This week’s Torah portion, Lech Lecha (Gen. 12:1 – 17:27)
begins the story of Abram, whose name God changes to Abraham in verse 17:5 of
this portion. Abraham is regarded as the first to recognize the one God, and to
reject the worship of idols which was the practice of all those around him.
From the beginning, God has promised Abram that his name
would be made great and that his descendants would outnumber the stars. Yet, Abram remains childless and wondering
when the promise will be fulfilled.
In
chapter 15, God comes to Abram and tells him to sacrifice a ram, a kid, a bull
and a bird and cut all the animals except the bird in half and lay the pieces
opposite one another. Abram then falls
into a deep and unnatural sleep, in which a powerful dark dread comes upon
him.

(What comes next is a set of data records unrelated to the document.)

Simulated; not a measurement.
{"material": "amorphous Zr₉₀Ti₁₀ oxide", "family": "amorphous high-κ oxides", "design": {"base": "Zr", "second": "Ti", "second_percent": 10, "third": null, "third_percent": 0, "fourth": null, "fourth_percent": 0, "nitrogen": 0}, "nominal_atomic_percent": {"O": 66.67, "Ti": 3.33, "Zr": 30.0}, "method": "One cell of this glass, which learned potentials quenched from the melt and DFT then relaxed. One cell's values scatter about the glass's. Springs kept the hot anions from pairing. So fast a quench leaves more disorder than a real glass has, and the composition may really crystallise or unmix. VASP then calculated the cells in r²SCAN+rVV10 at one k-point, without spin. A cell counts as relaxed if no force is over 0.15 eV/Å. A learned potential proposes how the ions follow a strain or a field, and directions in which it slides are pinned. That can leave one cell's modulus a fifth too high. The moduli are Voigt's averages, an upper bound. Neighbours are counted within 1.32 times the cation's usual distance to its three nearest anions, and their means are over the cations. The mean bond length averages each kind of bond's median. The formation energy is from the elements' crystals and molecules, whose runs had their own cutoff and k-meshes, with no correction. The electrons' responses are plain r²SCAN's. The spectrum is of independent electrons on a finer mesh, with the empty bands raised by HSE06's shift. Tauc's line is fitted where α is 30,000 to 200,000 per cm, and no gap is given where it ends well below the cells' lowest transitions. The index is at 633 nm, from ε∞ in a finite field, with that spectrum's dispersion.", "check_against_measurements": {"summary": "Against measurements on dense films and bulk glasses of oxides and oxynitrides, this method's mean error, and its root-mean-square error in a change, were: density 1% low and 5% (45 cases); Young's modulus 18% low and 21% (29 cases); index 1% high and 3% (34 cases); dielectric constant κ 3% low and 37% (76 cases); Tauc gap 13% low and 23% (31 cases, and 1 with no value). Over amorphous materials of all sorts, they were 1% high and 2% for 50 bond lengths, and 1% high and 13% for 53 coordination numbers. No formation energy or thermal conductivity was compared.", "properties": {"density": {"bar": "met", "least_change_taken_as_resolved": "12%"}, "Young's modulus": {"bar": "missed, with an error in a change of 21% (23% among films), against a bar of 11% and 64% for predicting no change", "least_change_taken_as_resolved": "26%"}, "refractive index": {"bar": "missed, with an error in a change of 4.1% among films, against a bar of 3.5% and 19% for predicting no change", "least_change_taken_as_resolved": "7%"}, "dielectric constant κ": {"bar": "missed, with an error in a change of 37% (45% among films), against a bar of 15% and 90% for predicting no change", "least_change_taken_as_resolved": "57%"}, "Tauc gap": {"bar": "missed, with an error in a change of 23%, against a bar of 9% and 39% for predicting no change", "least_change_taken_as_resolved": "26%"}, "mean bond length": {"bar": "missed, with an error in a change of 2.7% among films, against a bar of 2% and 22% for predicting no change", "least_change_taken_as_resolved": "4%"}, "mean coordination number": {"bar": "missed, with an error in a change of 13% (15% among films), against a bar of 10% and 69% for predicting no change", "least_change_taken_as_resolved": "17%"}}}, "known_limit": "In the comparison with measurements, five of nine films with much La or Zr had a calculated κ of 1.6 to 1.8 times the measured one, though two of LaLuO₃ had a third too little. So a rise in κ that comes from adding either may not be real.", "atoms_in_the_cell": {"O": 66, "Ti": 3, "Zr": 30}, "density_g_per_cm3": 5.415, "youngs_modulus_gpa": 131.814, "mean_coordination": 6.485, "mean_bond_length_angstrom": 2.115, "formation_energy_ev_per_atom": -3.637, "static_dielectric_constant": 22.021, "refractive_index": 2.216, "tauc_gap_ev": 4.797, "bulk_modulus_gpa": 123.437, "shear_modulus_gpa": 49.853, "electronic_dielectric_constant": 4.734, "hse06_gap_between_levels_at_gamma_ev": 4.718, "failures": [], "structure_from_the_learned_potential": {"cubic_cell_side_angstrom": 10.637, "positions_angstrom": {"O": [[4.918, 5.396, 5.056], [9.304, 2.05, 2.684], [5.382, 2.849, 5.479], [10.584, 5.134, 5.201], [6.532, 2.716, 8.237], [3.091, 5.613, 1.22], [7.423, 4.487, 2.256], [9.762, 4.046, 7.394], [8.826, 9.834, 2.846], [2.334, 5.366, 6.348], [5.65, 8.256, 5.369], [6.676, 8.159, 7.675], [7.514, 6.42, 4.894], [6.559, 10.28, 4.039], [10.232, 0.919, 4.941], [3.237, 1.902, 4.417], [8.818, 1.654, 8.699], [4.402, 6.101, 7.916], [3.981, 9.96, 3.689], [5.606, 7.093, 10.329], [0.693, 5.712, 0.384], [3.478, 0.725, 8.308], [4.866, 0.189, 5.988], [5.979, 6.617, 2.798], [8.589, 5.169, 10.589], [7.591, 10.303, 10.35], [2.36, 4.922, 3.672], [3.238, 7.366, 4.478], [10.1, 0.203, 0.344], [8.478, 7.342, 2.169], [9.809, 10.028, 7.605], [4.924, 2.148, 10.084], [1.067, 2.117, 8.525], [2.698, 2.709, 1.069], [6.716, 2.209, 3.304], [9.119, 6.976, 7.885], [4.82, 3.984, 2.988], [10.245, 4.543, 2.603], [7.433, 2.344, 0.461], [1.602, 8.046, 6.201], [5.583, 4.704, 0.376], [8.38, 3.49, 4.99], [4.539, 9.624, 10.313], [1.373, 10.622, 2.965], [1.827, 10.415, 5.703], [7.545, 1.171, 6.047], [8.401, 9.365, 5.331], [8.039, 7.731, 10.278], [1.406, 9.378, 8.689], [2.678, 4.284, 9.323], [3.524, 7.984, 1.837], [3.426, 3.075, 7.202], [10.548, 8.184, 0.142], [3.785, 8.733, 7.551], [0.776, 5.924, 8.333], [1.152, 2.531, 3.065], [2.833, 7.338, 9.745], [10.069, 7.563, 5.202], [6.527, 8.913, 1.692], [1.055, 7.205, 2.779], [7.21, 4.969, 6.891], [1.267, 2.953, 5.64], [2.019, 0.48, 10.47], [6.245, 0.094, 8.272], [4.829, 1.029, 1.96], [0.187, 2.975, 0.53]], "Ti": [[7.239, 1.35, 9.504], [3.146, 9.732, 8.992], [1.551, 1.075, 4.421]], "Zr": [[2.946, 2.276, 9.739], [1.675, 7.404, 0.932], [1.201, 3.942, 7.55], [10.469, 9.473, 5.904], [5.608, 2.866, 1.332], [8.869, 9.179, 0.961], [4.97, 1.779, 7.318], [7.069, 6.279, 0.983], [2.413, 6.964, 7.739], [4.036, 6.206, 3.012], [5.097, 1.144, 4.045], [8.11, 2.938, 7.036], [6.719, 9.837, 6.372], [1.229, 6.616, 4.648], [6.572, 4.327, 4.119], [9.054, 5.962, 6.249], [9.008, 3.524, 1.231], [4.144, 5.644, 9.972], [10.329, 3.368, 4.256], [3.492, 9.129, 5.45], [7.407, 8.217, 3.644], [4.693, 9.608, 1.75], [3.404, 3.807, 5.237], [6.367, 8.831, 9.543], [0.941, 1.2, 1.439], [1.51, 4.286, 1.69], [0.155, 0.382, 9.052], [5.879, 6.503, 6.56], [8.31, 0.826, 4.003], [9.832, 6.527, 9.688]]}}, "structure_relaxed_by_dft": {"cubic_cell_side_angstrom": 10.648, "positions_angstrom": {"O": [[4.924, 5.404, 5.074], [9.351, 2.021, 2.651], [5.407, 2.84, 5.503], [10.633, 5.112, 5.228], [6.565, 2.708, 8.258], [3.084, 5.626, 1.219], [7.424, 4.495, 2.273], [9.768, 4.029, 7.396], [8.83, 9.849, 2.85], [2.362, 5.379, 6.364], [5.654, 8.27, 5.38], [6.675, 8.17, 7.69], [7.534, 6.449, 4.91], [6.575, 10.295, 4.058], [10.259, 0.931, 4.93], [3.259, 1.914, 4.415], [8.844, 1.647, 8.721], [4.426, 6.123, 7.929], [3.981, 9.988, 3.699], [5.599, 7.102, 10.353], [0.679, 5.726, 0.376], [3.481, 0.724, 8.319], [4.879, 0.185, 6.013], [5.984, 6.638, 2.817], [8.58, 5.176, 10.611], [7.587, 10.312, 10.363], [2.381, 4.915, 3.688], [3.261, 7.373, 4.474], [10.089, 0.2, 0.347], [8.48, 7.354, 2.169], [9.818, 10.047, 7.598], [4.906, 2.168, 10.077], [1.067, 2.131, 8.517], [2.694, 2.728, 1.059], [6.734, 2.215, 3.308], [9.05, 6.921, 7.905], [4.84, 3.994, 3.009], [10.252, 4.535, 2.618], [7.426, 2.356, 0.464], [1.625, 8.068, 6.193], [5.569, 4.713, 0.393], [8.41, 3.448, 4.968], [4.534, 9.642, 10.329], [1.365, 10.646, 2.95], [1.845, 10.428, 5.685], [7.573, 1.161, 6.054], [8.43, 9.365, 5.336], [8.034, 7.74, 10.296], [1.394, 9.393, 8.675], [2.662, 4.308, 9.317], [3.516, 7.996, 1.84], [3.432, 3.07, 7.219], [10.551, 8.194, 0.14], [3.785, 8.746, 7.574], [0.749, 5.955, 8.305], [1.175, 2.54, 3.061], [2.815, 7.342, 9.757], [10.098, 7.547, 5.243], [6.52, 8.927, 1.691], [1.056, 7.166, 2.786], [7.2, 4.913, 6.808], [1.295, 2.942, 5.636], [1.978, 0.501, 10.459], [6.266, 0.102, 8.283], [4.839, 1.039, 1.969], [0.173, 2.999, 0.524]], "Ti": [[7.264, 1.351, 9.523], [3.132, 9.747, 9.003], [1.578, 1.082, 4.42]], "Zr": [[2.928, 2.289, 9.735], [1.671, 7.417, 0.939], [1.203, 3.962, 7.545], [10.495, 9.484, 5.902], [5.602, 2.87, 1.338], [8.867, 9.194, 0.964], [4.982, 1.776, 7.354], [7.058, 6.287, 0.995], [2.406, 6.982, 7.747], [4.045, 6.198, 3.014], [5.118, 1.146, 4.063], [8.122, 2.93, 7.03], [6.75, 9.847, 6.382], [1.25, 6.61, 4.658], [6.59, 4.322, 4.154], [9.082, 5.95, 6.244], [9.003, 3.54, 1.244], [4.144, 5.659, 9.978], [10.365, 3.347, 4.27], [3.521, 9.13, 5.456], [7.424, 8.229, 3.652], [4.682, 9.628, 1.756], [3.431, 3.813, 5.258], [6.356, 8.844, 9.558], [0.896, 1.221, 1.445], [1.502, 4.297, 1.687], [0.139, 0.398, 9.061], [5.901, 6.515, 6.568], [8.329, 0.837, 3.999], [9.82, 6.534, 9.707]]}}, "run_times": ["melt and quench on the learned potential PET-MAD-S 1.6 (with VASP's single points, to correct its pressure), 6 runs (99 to 102 atoms): 4,304 to 10,746 s each on 4 vCPUs (AMD EPYC, Intel Xeon).", "r²SCAN+rVV10 relaxation in VASP, 6 runs (99 to 102 atoms): 344 to 1,071 s each on 16 vCPUs (AMD EPYC, Intel Xeon).", "r²SCAN response to a field in VASP, 4 runs (99 to 102 atoms): 1,000 to 2,241 s each on 16 vCPUs (AMD EPYC, Intel Xeon).", "r²SCAN+rVV10 force constants in VASP, 4 runs (99 to 102 atoms): 527 to 995 s each on 16 vCPUs (AMD EPYC, Intel Xeon).", "r²SCAN+rVV10 elastic constants in VASP, 6 runs (99 to 102 atoms): 893 to 1,405 s each on 16 vCPUs (AMD EPYC, Intel Xeon).", "HSE06 levels in VASP, 4 runs (99 to 102 atoms): 194 to 320 s each on 16 vCPUs (AMD EPYC, Intel Xeon).", "r²SCAN optical spectrum in VASP, 4 runs (99 to 102 atoms): 689 to 782 s each on 16 vCPUs (AMD EPYC, Intel Xeon)."]}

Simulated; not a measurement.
{"formula": "V8CrAl2", "space_group": "C2/m", "property": "magnetic ground state among collinear orders", "method": {"name": "r²SCAN", "program": "dft", "known_error": "On metals of V to Ni other than oxides and halides in our tests, it told rightly whether a magnet has a net moment or is an antiferromagnet in 82 of 96, made strong magnets' net moments 14% too large on average, and gave moments to 13 of 22 that have no magnetic order. Its competing phases and elements may have used any of our builds. Put on one zero, their energies agreed within 0.13 meV per atom in nine of ten, but about one magnetic run in fifty ended in another state."}, "notes": ["The moments are spins alone, and a site's is that within a sphere whose radius is about 0.4 of its atom's shortest bond.", "A label such as V1 counts that element's sites, in the structure's order.", "r²SCAN puts the magnetic metals Cr, Fe and Co too low in energy beside many of their compounds, so one that has been made can seem unstable, most of all where that element is among its competing phases.", "Plain r²SCAN's moments in the antiferromagnetic metals that we tested were about right where the measured ones are large, but 1 to 2 μB too high where those are about 2 μB or less. Plain r²SCAN also gives moments, small or large, to many metals that have no magnetic order."], "caution": "Some of these results are doubtful; see the notes after them.", "structure": {"cell": {"a": 12.859, "b": 4.823, "c": 4.911, "beta": 99}, "sites": [["V", "4i", 0.0956, 0, 0.5434], ["V", "4i", 0.4989, 0, 0.7339], ["V", "8j", 0.1599, 0.2506, 0.0613], ["Cr", "2a", 0, 0, 0], ["Al", "4i", 0.3062, 0, 0.4307]], "relaxed_in": "r²SCAN", "starting_structure": "a calculated one from the Alexandria database"}, "values": {"magnetic_order": "antiferromagnetic", "kind_of_order_is_decided_in_this_method": true, "net_moment_μB_per_formula_unit": 0.0, "site_moments_μB": {"V1": [0.83, -0.83], "V2": [0.63, -0.63], "V3": [0.06, -0.06], "Cr": [0.37, -0.37]}, "list_of_orders": [{"order": "the ground state's order (spins opposed in all of the Cr–V1 pairs at 2.72 Å and all of the V1–V1 pairs at 4.72 Å)", "energy_meV_per_magnetic_atom": -1.0}, {"order": "spins opposed in all of the Cr–V1 pairs at 2.72 Å and none of the V1–V1 pairs at 4.72 Å", "energy_meV_per_magnetic_atom": 0}, {"order": "no moments", "energy_meV_per_magnetic_atom": 24}]}, "ground_state": {"method": "r²SCAN", "program": "dft", "energy_above_hull_meV_per_atom": 149}, "notes_on_the_results": {"notes": ["By their coarse meshes of k-points, the list's energies can be several meV off.", "Spins are parallel out to 2.61 Å, and opposed in all of the V1–V2 pairs at 2.94 Å. The spins form alternating (010) layers, 2.4 Å apart.", "This is the lowest state found from 20 collinear starts. The list's distances and energies, per magnetic atom, are from rougher runs with fewer k-points, on the structure relaxed from parallel spins. With the two compared states relaxed and with the full k-points, this state lies 1.1 meV per magnetic atom below the state that parallel spins led to. Some spins of a parallel start turned over by themselves, so there is no relaxed parallel state to compare with. The atoms that count as magnetic here are half of the V."]}}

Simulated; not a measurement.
{"step": "Rh(cyclo[C(CHCH3)CHCHCHCH])(cod)* → Rh(cod)* + cyclo[C(CHCH3)CHCHCHCH]*", "abbreviations": {"cod": "1,5-cyclooctadiene, C8H12"}, "face": "Rh(111)", "about": "Part of a network of reactions for the thermal atomic layer deposition of Rh on itself. The slab was cut from the crystal at rev-vdW-DF2's lattice (a = 3.811 Å), and is 6.6 Å thick, with its lowest 50% of atoms held. In rev-vdW-DF2's tests of this slab with Cl, CO and an adatom, a finer k-mesh than the energies' moved an energy of adsorption by up to 0.01 eV (0.6%), a wider cell (where the site was the same) by 0.04 eV (2.1%), and more held layers by 0.06 eV (3.0%), where the percentages are of those energies' mean size. The clean slab has no moment in rev-vdW-DF2, but r²SCAN+rVV10 has a magnetic state that is 3 meV an atom lower, which isn't used.", "method": "Plane-wave PAW DFT in our DFT code. rev-vdW-DF2 made the structures and vibrations, from starts that learned potentials proposed, and r²SCAN+rVV10, optB88-vdW and RPBE are single points on those structures. optB88-vdW is close kin to rev-vdW-DF2, so their agreement shows little, and RPBE has no dispersion, so it binds large fragments too weakly. A star marks what is adsorbed. Each fragment is alone in its cell on a clean face, where a film that grows is crowded and rough. Energies are electronic, with no zero-point energy unless they say so. The slab is Rh100, with its lowest 50 atoms held, in a cell of 1.57 nm² by 25 Å, with a dipole correction. Its k-mesh is 2×2 shifted for structures and 3×3 for energies, which are extrapolated from a Gaussian smearing of 0.2 eV. Each energy had a search for lower electronic states. rev-vdW-DF2's also tested for a magnet, and the other methods have spin only where it found one. Reactants and products are each at their lowest found, and apart, from runs that aren't among those timed here. Atoms count as bonded within 1.22 times the sum of their covalent radii plus 0.1 Å, and hollows of different stacking aren't told apart.", "search": "The learned potential PET-MAD began 32 scans, and refined the lowest, which it also tried at 24 other places. Another learned potential climbed from 32 copies of the lowest tops. DFT tried 3 of the lowest paths, and a lower one may exist. Moves between sites and conformers are taken to be faster than the step. One calculator jumped between all these structures, which is the likely cause of any warning on its trajectory's energy.", "known_errors": ["Against 15 barriers of small molecules on Ru, Rh, Ir and NiAl, derived from measurements (three are those of functionals that match molecular beams, one of them RPBE), the mean absolute error was 0.41 eV (46% of the mean size) in rev-vdW-DF2, 0.50 (55%) in r²SCAN+rVV10, 0.35 (39%) in optB88-vdW and 0.16 (18%) in RPBE. On average rev-vdW-DF2 put the 7 from the gas 0.56 eV (77%) too low, the 5 splittings on the surface 0.29 eV (31%) too low and the 3 recombinations 0.28 eV (22%) too high. In rev-vdW-DF2, 29 differences between them of over 0.2 eV (0.87 on average) were 58% off, and 86% had the right sign. So rev-vdW-DF2 missed our pass mark (0.2 eV and 25%, with differences under 50% off and 85% right in sign). RPBE met it. Trends between faces are barely tested. No measured case had a halogen, a precursor or a large ligand, or was on Mo or a silicide.", "In all 26 whole reactions that were checked against tabulated enthalpies (of metal halides, carbonyls and RuO₄), all four methods put the way from the gaseous precursor to the film too far uphill, by a mean 1.6 to 1.9 eV a molecule (47% to 57% of the mean size). Their spread doesn't show this error, and how it's shared among the steps is unknown.", "A random 162 steps were searched again on PET-MAD alone, about three times as hard and from another seed. In rev-vdW-DF2 its top was over 0.1 eV lower (about 14% of a typical barrier) in 24, and that much higher in 11. Only 10 of the lower ones were converged saddles that lead to the products, and those were at most 0.5 eV lower.", "As a test of the program alone, VASP made r²SCAN+rVV10 single points on the same structures for 83 steps of smaller fragments without spin. Its barriers differed from our DFT code's by a mean 0.003 eV (0.5% of their mean size), and by at most 0.01."], "outcome": "The top is a saddle that was converged on DFT's forces, with a negative curvature along its mode. DFT relaxations from its two sides gave the structures before and after it.", "top_above_the_reactants_eV": {"rev-vdW-DF2": 0.05, "r²SCAN+rVV10": 0.04, "optB88-vdW": 0.05, "RPBE": 0.03, "range": "0.02 eV, of values near zero (0.01 eV without RPBE)"}, "reaction_energy_eV": {"rev-vdW-DF2": -0.7, "r²SCAN+rVV10": -0.78, "optB88-vdW": -0.7, "RPBE": -1.11, "range": "0.41 eV, 50% of their mean size (0.08 eV without RPBE)", "signs": "agree"}, "rates": {"about": "By transition-state theory, at kT/h over the highest in free energy of the top and the two sides, with no tunnelling, diffusion or count of equivalent paths. Where two fragments meet, a constant is per site, and is to be multiplied by both coverages. The adsorbate's atoms vibrate harmonically on a rigid slab, with imaginary modes and those under 50 cm⁻¹ raised to that, which understates the entropy of what is loosely bound.", "°C": [200, 300, 400], "forward": {"rev-vdW-DF2_zero_point_change_to_the_top_eV": -0.04, "rev-vdW-DF2_prefactor_over_the_top_at_300_°C_per_s": "9.4e+12", "log10_rate_constant_per_s": {"rev-vdW-DF2": [12.8, 12.9, 12.9], "r²SCAN+rVV10": [12.9, 13.0, 13.0], "optB88-vdW": [12.8, 12.9, 13.0], "RPBE": [13.0, 13.1, 13.1], "range": [0.2, 0.2, 0.2], "range_without_RPBE": [0.1, 0.1, 0.1]}}, "backward": {"rev-vdW-DF2_zero_point_change_to_the_top_eV": -0.06, "rev-vdW-DF2_prefactor_over_the_top_at_300_°C_per_s": "1.6e+12", "log10_rate_constant_per_s": {"rev-vdW-DF2": [4.7, 6.1, 7.0], "r²SCAN+rVV10": [4.1, 5.5, 6.5], "optB88-vdW": [4.8, 6.1, 7.0], "RPBE": [0.5, 2.6, 4.1], "range": [4.3, 3.5, 2.9], "range_without_RPBE": [0.7, 0.6, 0.5]}}}, "in_rev-vdW-DF2": {"apart": {"Rh(cyclo[C(CHCH3)CHCHCHCH])(cod)*": "Rh to 3 Rh; C to 1 Rh (×5)", "Rh(cod)*": "Rh to 3 Rh", "cyclo[C(CHCH3)CHCHCHCH]*": "C to 1 Rh (×5)"}, "along_the_path": {"before": {"eV_against_the_top_on_the_structures_mesh": -0.05, "parting_Rh1–C11_Å": 2.17, "bonded": "Rh to 3 Rh; C to 1 Rh (×5)"}, "top": {"eV_against_the_top_on_the_structures_mesh": 0.0, "parting_Rh1–C11_Å": 2.34, "bonded": "Rh to 4 Rh; C to 1 Rh (×5)"}, "after": {"eV_against_the_top_on_the_structures_mesh": -0.69, "parting_Rh1–C11_Å": 3.17, "bonded": "Rh to 3 Rh; C to 1 Rh (×5)"}}, "at_the_top": {"bonds_to_the_slab_Å": {"Rh1–Rh(s)": [2.54, 2.57, 2.92, 3.11], "C6–Rh(s)": [2.13], "C8–Rh(s)": [2.47], "C9–Rh(s)": [2.15], "C13–Rh(s)": [2.19], "C15–Rh(s)": [2.08]}, "own_bonds_Å": {"C2–C6": 1.51, "C6–C8": 1.45, "C8–C9": 1.46, "Rh1–C11": 2.34, "C9–C11": 1.48, "C11–C13": 1.46, "C8–C15": 1.48, "C13–C15": 1.48, "Rh1–C17": 2.2, "Rh1–C19": 2.18, "C17–C19": 1.41, "C19–C21": 1.51, "C21–C24": 1.55, "Rh1–C27": 2.23, "C24–C27": 1.52, "Rh1–C29": 2.21, "C27–C29": 1.4, "C29–C31": 1.51, "C17–C34": 1.52, "C31–C34": 1.54}, "bader_charge_e": -0.03, "bader_charges_e": {"Rh1": 0.28, "C2": 0.02, "C6": -0.06, "C8": -0.07, "C9": -0.09, "C11": -0.11, "C13": -0.08, "C15": -0.09, "C17": -0.11, "C19": -0.08, "C21": 0.05, "C24": 0.05, "C27": -0.09, "C29": -0.08, "C31": 0.04, "C34": 0.05}, "work_function_eV": {"clean": 5.42, "with_it": 4.1}, "d_band_centre_of_the_bonded_atoms_when_clean_eV": -1.77, "largest_move_of_a_slab_atom_Å": 0.33, "wavenumbers_cm-1": "152i 43 55 61 83 86 101 124 130 184 193 194 222 239 250 254 282 291 306 329 337 356 396 410 445 454 474 483 527 595 629 658 667 670 756 764 765 784 798 812 830 832 841 845 864 867 886 932 940 951 959 960 964 973 994 1010 1017 1043 1048 1070 1136 1142 1153 1159 1186 1189 1210 1219 1225 1249 1271 1279 1296 1302 1310 1322 1331 1347 1350 1384 1388 1408 1421 1424 1428 1445 1456 1470 2759 2800 2875 2896 2897 2921 2924 2946 2953 2957 2960 2976 2980 2987 3008 3013 3022 3036 3054 3065", "structure_Å": "Rh1 0.00 0.00 2.12; C2 -0.86 -6.36 2.94; H3 -0.85 -6.13 4.02; H4 0.14 -6.11 2.54; H5 -0.99 -7.45 2.83; C6 -1.96 -5.62 2.23; H7 -2.97 -5.95 2.52; C8 -1.88 -4.17 2.12; C9 -0.69 -3.34 2.25; H10 0.24 -3.73 2.66; C11 -1.14 -1.98 2.62; H12 -0.83 -1.62 3.60; C13 -2.56 -1.91 2.29; H14 -3.22 -1.17 2.77; C15 -3.05 -3.29 2.07; H16 -3.99 -3.61 2.54; C17 1.93 0.70 2.90; H18 2.73 0.60 2.14; C19 1.57 -0.51 3.53; H20 2.06 -1.42 3.16; C21 1.02 -0.59 4.94; H22 1.85 -0.46 5.67; H23 0.65 -1.62 5.11; C24 -0.11 0.42 5.22; H25 -0.77 0.02 6.00; H26 0.31 1.35 5.64; C27 -0.94 0.76 3.99; H28 -1.97 0.38 3.99; C29 -0.67 1.84 3.14; H30 -1.51 2.24 2.56; C31 0.50 2.78 3.30; H32 0.29 3.53 4.09; H33 0.58 3.37 2.35; C34 1.85 2.08 3.54; H35 2.65 2.70 3.12; H36 2.06 1.99 4.62; Rh(s) 2.01 1.16 0.05; Rh(s) -2.01 -1.13 0.32; Rh(s) 0.74 -1.18 0.00; Rh(s) -0.69 1.23 -0.03; Rh(s) -2.00 -5.86 0.12; Rh(s) -0.62 -3.49 0.10; Rh(s) -3.38 -3.47 0.02"}}, "notes": ["Whatever has over nine atoms other than H is in a wider cell than the rest. Each energy is taken against its own cell's clean slab."], "run_times": ["a search for a fragment's poses with the learned potential PET-MAD (136 atoms): 1,313 s on 16 vCPUs (Intel Xeon).", "a search for a step's saddles with the learned potential PET-MAD (136 atoms): 1,778 s on 16 vCPUs (AMD EPYC).", "rev-vdW-DF2 search for a saddle and its ends in our DFT code, with the learned potential PET-MAD choosing the steps, 3 runs (136 atoms): 658 to 3,288 s each on 16 vCPUs (AMD EPYC, Intel Xeon).", "rev-vdW-DF2 relaxation of a slab in our DFT code (100 atoms): 59 s on 16 vCPUs (AMD EPYC).", "rev-vdW-DF2 single point on a slab in our DFT code, with a search for lower electronic states, 3 runs (100 to 136 atoms): 37 to 2,347 s each on 16 vCPUs (AMD EPYC, Intel Xeon).", "r²SCAN+rVV10 single point on a slab in our DFT code, with a search for lower electronic states, 2 runs (100 to 136 atoms): 352 to 813 s each on 16 vCPUs (AMD EPYC, Intel Xeon).", "optB88-vdW single point on a slab in our DFT code, with a search for lower electronic states, 2 runs (100 to 136 atoms): 75 to 133 s each on 16 vCPUs (AMD EPYC).", "RPBE single point on a slab in our DFT code, with a search for lower electronic states, 2 runs (100 to 136 atoms): 57 to 111 s each on 16 vCPUs (AMD EPYC).", "searches for saddles and their ends with a learned potential, and not DFT (136 atoms): 10 s on one shared H100.", "rev-vdW-DF2 force constants of an adsorbate by finite differences in our DFT code, 6 runs (136 atoms): 1,250 to 2,138 s each on 16 vCPUs (AMD EPYC, Intel Xeon)."]}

In a vision, God tells him that his
descendants will be enslaved and afflicted for four hundred years, but that God
would then exact judgment upon those who enslaved them, and bring them out in
prosperity to return to their land.
This odd and eerie prophecy is, of course, carried out as
the children of Israel do become slaves in Egypt for four hundred years. Apparently,
Abraham never saw fit to pass this vision of his on to his children and
grandchildren, as there is no indication that anyone but he knew in advance what
would come to pass. Perhaps during our
own lives, we too receive mystical messages, difficult to interpret, which come
true in ways that we cannot know or decipher.